The easiest market segment is actually the lowest-value group. People with low attractiveness and bad personalities don’t compete with the low-attractiveness, good-personality group, since the latter often opt out. The people that find the market “medium” hard are attractive people. Attractive people find the market comparable to offline dating. The worst experience falls on people with high personality but low attractiveness.
Reservation values on physical attraction enforce strong assortative matching. Ugly people end up with ugly people, and attractive people pair with attractive people. Apps intensify this sorting because they make reservation values more efficient. This occurs even if people value personality as much as looks.
A “no-trade zone” emerges. High-value but unattractive individuals don’t receive matches. The size of this no-trade zone grows when people place more weight on observed traits and when they raise their reservation values. Counterintuitively, this means that larger markets, which increase the rate of offers, actually worsen the problem by raising reservation values (physical beauty standards) and expanding the no-trade zone. This is interesting because traditionally, larger and more deep markets meant greater efficiency. But in this case, it actually makes people more picky, and therefore makes certain individuals worse off.
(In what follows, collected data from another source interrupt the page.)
Computed values

AlEt3 adsorbed on hydroxylated hexagonal La2O3(0001), with 10.0 OH per nm², coverage 0.83 per nm², intact; rev-vdW-DF2//r²SCAN+rVV10 (remark: not checked against measurements; one of several forms of this termination; counts from the monomer, though the vapour can be largely dimers; the surface is metastable, as it has a lower form); E_ads (negative for stable adsorption) -2.12 eV
HI adsorbed on amorphous SiO2 with 4.1 OH per nm², coverage 0.69 per nm², intact; RPBE-D3//r²SCAN+rVV10 (remark: the same calculation in r2SCAN+rVV10 missed its lab check; one small patch, and a learned potential made the glass; the surface is metastable, as it has a lower form); E_ads (negative for stable adsorption) -0.43 eV
BuOH adsorbed on β-Si3N4(0001) with 6.0 F and 6.0 NH per nm², coverage 0.67 per nm², intact; RPBE-D3//r²SCAN+rVV10 (remark: not checked against measurements); E_ads (negative for stable adsorption) -0.58 eV
AlHBr2 adsorbate on Al3Ti(110), Al-terminated; r²SCAN+rVV10//rev-vdW-DF2 (remark: the same calculation in rev-vdW-DF2 missed its lab check); adsorption energy (negative values indicate binding) -2.28 eV; formation energy referenced to solid Al and gas-phase HBr and H2 -3.95 eV
Mo(CO)6/Si(111):H, with each top-layer Si bonded to a single H, coverage 0.87 per nm², intact; RPA+rSE@PBEsol//r²SCAN+rVV10 (remark: not checked against measurements); E_ads (negative for stable adsorption) -0.29 eV
BuSH adsorbed on bare Cu2O(111), coverage 0.81 per nm², intact; RPBE-D3//r²SCAN+rVV10 (remark: not checked against measurements); E_ads (negative for stable adsorption) -1.96 eV
Hf(NEtMe)4 adsorbed on a free monolayer of h-BN, coverage 0.74 per nm², intact; r²SCAN+rVV10 (remark: not checked against measurements); E_ads (negative for stable adsorption) -0.74 eV
WOF4 adsorbed on Si-terminated tetragonal WSi2(112); optB88-vdW//rev-vdW-DF2 (remark: the same calculation in rev-vdW-DF2 missed its lab check); adsorption energy (negative values indicate binding) -0.69 eV; energy of formation from W(s), HF(g), H2O(g) and H2(g) -3.20 eV
CO/α-MoO3(010) adsorption system, bare surface, coverage 0.77 per nm², intact; rev-vdW-DF2//r²SCAN+rVV10 (remark: electrons probably enter the slab's conduction band, so it's sensitive to the cell and method; at best metastable, as a reacted form is lower in r2SCAN+rVV10; a bond of the surface opens); E_ads (negative for stable adsorption) -0.23 eV
PH3/monoclinic ZrO2(-111) adsorption system, bare surface, coverage 0.75 per nm², intact; rev-vdW-DF2//r²SCAN+rVV10 (remark: not checked against measurements); E_ads (negative for stable adsorption) -0.63 eV
AsH3/chlorinated m-HfO2(-111) with 2.3 terminal + 6.9 bridging Cl nm⁻², coverage 0.76 per nm², intact; ωB97M-V//r²SCAN+rVV10 (remark: not checked against measurements); E_ads (negative for stable adsorption) -0.27 eV
HfCl4 adsorbed on the clean NiSi(010) surface, indexed in the Pnma setting with b shortest, coverage 0.89 per nm², intact; r²SCAN+rVV10 (remark: not checked against measurements; the thin slab distorts; the surface is metastable, as it has a lower form); E_ads (negative for stable adsorption) -2.07 eV
SiMe3Cl adsorbed on a free monolayer of MoS2, coverage 0.72 per nm², intact; RPA+rSE@PBEsol//r²SCAN+rVV10 (remark: not checked against measurements); E_ads (negative for stable adsorption) -0.36 eV
CH3CH(CH3)CHC(CH3)CH3* on Ru(10-11); RPBE//rev-vdW-DF2 (remark: the same calculation in rev-vdW-DF2 missed its lab check); adsorption energy (negative values indicate binding) 0.37 eV; formation energy with CH4(g) and H2(g) as reference states 6.35 eV
H2S adsorbed on GaAs(110) carrying a single OH on every top-layer Ga and a single H on every top-layer As, coverage 0.74 per nm², intact; r²SCAN+rVV10 (remark: not checked against measurements; the surface is metastable, as it has a lower form; at best metastable, as a reacted form is lower in r2SCAN+rVV10); E_ads (negative for stable adsorption) -0.43 eV
Hf(OiPr)4 adsorbed on TiN(111), with a full layer of NH in the places of the next N, coverage 0.68 per nm², intact; rev-vdW-DF2 (remark: not checked against measurements; an idealized termination; counts from the monomer, though the vapour can be largely dimers); E_ads (negative for stable adsorption) -1.15 eV
TiBr4 adsorbed on bare Mo(110), coverage 0.89 per nm², intact; rev-vdW-DF2 (remark: the same calculation in r2SCAN+rVV10 missed its lab check; partly dissociated, with a bond stretched by over 18%; at best metastable, as a reacted form is lower in r2SCAN+rVV10); E_ads (negative for stable adsorption) -4.37 eV
SiMe2(NMe2)2 adsorbed on Si0.5Ge0.5(100)-(2×1), with one H on each dimer atom, coverage 0.82 per nm², intact; r²SCAN+rVV10 (remark: not checked against measurements; one random arrangement of the alloy); E_ads (negative for stable adsorption) -0.54 eV
Al(NMe2)3 adsorbed on bare W(110), coverage 0.88 per nm², intact; vdW-DF2 (remark: the same calculation in r2SCAN+rVV10 missed its lab check; counts from the monomer, though the vapour can be largely dimers); E_ads (negative for stable adsorption) -1.95 eV
HBr adsorbed on the hydroxylated (010) surface of β-Ga2O3 bearing 5.8 terminal OH/nm² and 5.8 bridging OH/nm², coverage 0.73 per nm², intact; ωB97M-V//r²SCAN+rVV10 (remark: not checked against measurements; at best metastable, as a reacted form is lower in r2SCAN+rVV10); E_ads (negative for stable adsorption) -0.36 eV
SiMe3(NHSiMe3) adsorbed on bare Ir(111), coverage 0.98 per nm², intact; vdW-DF2 (remark: the same calculation in r2SCAN+rVV10 missed its lab check; at best metastable, as a reacted form is lower in r2SCAN+rVV10); E_ads (negative for stable adsorption) -0.68 eV
Si(OEt)4 adsorbed on Ge(100)-(2×1), with one H on each dimer atom, coverage 0.78 per nm², intact; r²SCAN+rVV10 (remark: not checked against measurements); E_ads (negative for stable adsorption) -0.57 eV
EtI adsorbed on bare θ-TaN(0001), ending in Ta, coverage 1.12 per nm², intact; r²SCAN+rVV10 (remark: this method missed its lab check; the surface is metastable, as it has a lower form; at best metastable, as a reacted form is lower in r2SCAN+rVV10); E_ads (negative for stable adsorption) -2.01 eV
SiI3CH2CHCH2* on Si-terminated PtSi(011) (setting with b < a < c); r²SCAN+rVV10//rev-vdW-DF2 (remark: the same calculation in rev-vdW-DF2 missed its lab check); adsorption energy (negative values indicate binding) -2.38 eV; formation energy ΔEf with respect to gaseous CH4, SiH4, HI and H2 -1.31 eV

The solution if someone is in the no-trade zone? Find a smaller market where people are more interested in long-term dating, and where your personality can shine.
These dynamics occur regardless of platform. It doesn’t matter whether you’re on Tinder, Hinge, or Bumble, the underlying mechanics are the same. And that is why if you’re married and managed to snag a good partner, consider yourself lucky that you don’t have to participate in this market.